Whether in ordinary or exceptional situations, this research theme explores grey zones, in which indeterminacy and uncertainty prevail, where powers, institutions, norms, values, and beliefs are called into question. The research projects grouped here focus on the modalities that enable low-key political action in areas ranging from religion, kinship, and health to the environment and migration. Unlike the notion of crisis, which refers to a critical but temporary situation, the notion of grey zones covers the situations of unrest that we have begun to explore in recent years—states of agitation, destabilization, and confusion that can be prolonged—but it also differs from it. The grey zone refers to a liminal situation, an in-between, a border zone which, unlike “trouble,” has a beginning and an end and is characterized by a high degree of indeterminacy coupled with uncertainty about what is happening or may happen. This has led to a shift in research towards an anthropology of the infra-political in contexts of social, ecological, and political reconfiguration that individuals inhabit because they find it in their interest to enter, remain, or leave.
The aim will therefore be to consider the interstices in order to envisage the individual and the social, less through institutional frameworks and stable identities, and more by focusing on interactions, margins, and intersections in spaces of adjustment, circumvention, opportunity, and creation.
Research in this area considers the relationship to time and temporality, both linear and circular; mythical as well as materialized, forgotten or reinvented.
It questions the construction of time in all its social dimensions, the processes and modalities of actualizing the past, its socio-political uses, and its local arrangements.
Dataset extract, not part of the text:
# Estimates from a network trained on simulations for known or invented materials (not simulated directly)

ML-DFT (r2SCAN) run on Zr2WN2 (I4/mmm) finished: imaginary part of the interband dielectric function at 2 eV = 11.7
ML-r²SCAN+rVV10 run on RbNa2LiI4 (#63) finished: hole effective mass along c = 2.28 m_e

Spaces of mediation of the past will be considered here not only as places of reconfiguration of the past, but also as places that allow us to imagine the future and sketch out possibilities.
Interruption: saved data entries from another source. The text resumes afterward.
{"compound": "amorphous Hf62La22Si16 oxynitride with 60% N", "method": "ML-r2SCAN with HSE06's shift", "remark": "a learned potential made the glass; this method failed a lab check", "estimated Tauc gap energy E_T [eV]": 3.26}
{"compound": "amorphous 90HfO2-10TeO2 (mol%)", "method": "ML-r2SCAN with HSE06's shift", "remark": "a learned potential made the glass; this method failed a lab check", "estimated Tauc gap energy E_T [eV]": 4.60}
{"compound": "a-Si0.74La0.26O1.247N0.416", "method": "ML-r2SCAN with HSE06's shift", "remark": "a learned potential made the glass; this method failed a lab check", "estimated Tauc gap energy E_T [eV]": 5.14}
{"compound": "amorphous Sn64Zn20Al9W7 oxide", "method": "ML-r2SCAN with HSE06's shift", "remark": "a learned potential made the glass; this method failed a lab check", "estimated Tauc gap energy E_T [eV]": 2.83}
{"compound": "a-Ti0.78Al0.17B0.05O0.774N0.744", "method": "ML-r2SCAN with HSE06's shift", "remark": "a learned potential made the glass; this method failed a lab check", "estimated Tauc gap energy E_T [eV]": 3.01}
{"compound": "a-Ta14Se45Te41", "method": "ML-r2SCAN with HSE06's shift", "remark": "a learned potential made the glass; this method failed a lab check", "estimated Tauc gap energy E_T [eV]": 0.93}
{"compound": "amorphous Mg59As10S31", "method": "ML-r2SCAN with HSE06's shift", "remark": "a learned potential made the glass; this method failed a lab check", "estimated Tauc gap energy E_T [eV]": 2.50}
{"compound": "amorphous Si64Ba21Al15 oxynitride with 52% N", "method": "ML-r2SCAN with HSE06's shift", "remark": "a learned potential made the glass; this method failed a lab check", "estimated Tauc gap energy E_T [eV]": 4.55}
{"compound": "amorphous 45HfO2-31SiO2-24ZrO2 (mol%)", "method": "ML-r2SCAN with HSE06's shift", "remark": "a learned potential made the glass; this method failed a lab check", "estimated Tauc gap energy E_T [eV]": 5.53}
{"compound": "amorphous 34.2Sc2O3-60.4SiO2-5.4CaO (mol%)", "method": "ML-r2SCAN with HSE06's shift", "remark": "a learned potential made the glass; this method failed a lab check", "estimated Tauc gap energy E_T [eV]": 5.92}
{"compound": "amorphous 81TiO2-16.7Nb2O5-2.4Bi2O3 (mol%)", "method": "ML-r2SCAN with HSE06's shift", "remark": "a learned potential made the glass; this method failed a lab check", "estimated Tauc gap energy E_T [eV]": 3.98}
{"compound": "amorphous Cu32Si31Ge23Ta14 oxide", "method": "ML-r2SCAN with HSE06's shift", "remark": "a learned potential made the glass; this method failed a lab check", "estimated Tauc gap energy E_T [eV]": 4.59}
{"compound": "amorphous 95.8ZrO2-4.2Ta2O5 (mol%)", "method": "ML-r2SCAN with HSE06's shift", "remark": "a learned potential made the glass; this method failed a lab check", "estimated Tauc gap energy E_T [eV]": 4.96}
{"compound": "a-Si0.86La0.14O0.594N0.891", "method": "ML-r2SCAN with HSE06's shift", "remark": "a learned potential made the glass; this method failed a lab check", "estimated Tauc gap energy E_T [eV]": 4.71}
{"compound": "amorphous 57.1ZrO2-17.1La2O3-13.6B2O3-12.1Nb2O5 (mol%)", "method": "ML-r2SCAN with HSE06's shift", "remark": "a learned potential made the glass; this method failed a lab check", "estimated Tauc gap energy E_T [eV]": 4.65}
{"compound": "a-Ge21Si10Se35Te34", "method": "ML-r2SCAN with HSE06's shift", "remark": "a learned potential made the glass; this method failed a lab check", "estimated Tauc gap energy E_T [eV]": 0.94}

These reflections are based on ethnographic observations of ritual, artistic, and museographic practices, as well as archives (private, family, and museum). They are also based on experimental research methods and the testing of new forms of writing and knowledge sharing.
The work taking place under this theme is oriented by a twofold observation: first, the awareness of the upheaval or impoverishment of human ecologies known as the “Anthropocene” has been reflected in the humanities by the deployment of inquiries aimed at repopulating the social sciences with new entities (hitherto referred to by default as “non-human”), as well as by increased attention to the correlations and interdependencies between phenomena on a deeply variable scale. The second observation is the growing rise of a political sensibility that attempts to bring habitability back to the forefront and emphasizes its relational and material nature. Paradoxically, however, everything seems to be done to render these two aspects invisible: the materiality of our surroundings, infrastructures, environments, and processes of composition, but also ecological chains of interdependence and the diversity of modes of association and relationship.
Anthropology over the last thirty years has largely contributed to making use of this point of view to critique the project of the “moderns,” a project synonymous with the impoverishment or even purification of the composition of the world. The critique highlights the imposition of a division between the human and the non-human based in part on the attribution of anthropocentric capacities and relationships. The work in this area aims, on an empirical level, to continue the motion of the kind of inquiry that has already been initiated, while radically renewing it on a theoretical level. Three types of problems arise: How can we describe the composition of the things and environments of human beings? Up to which scales is it interesting for anthropology to situate itself? To what (im)perceptibles should we be sensitive?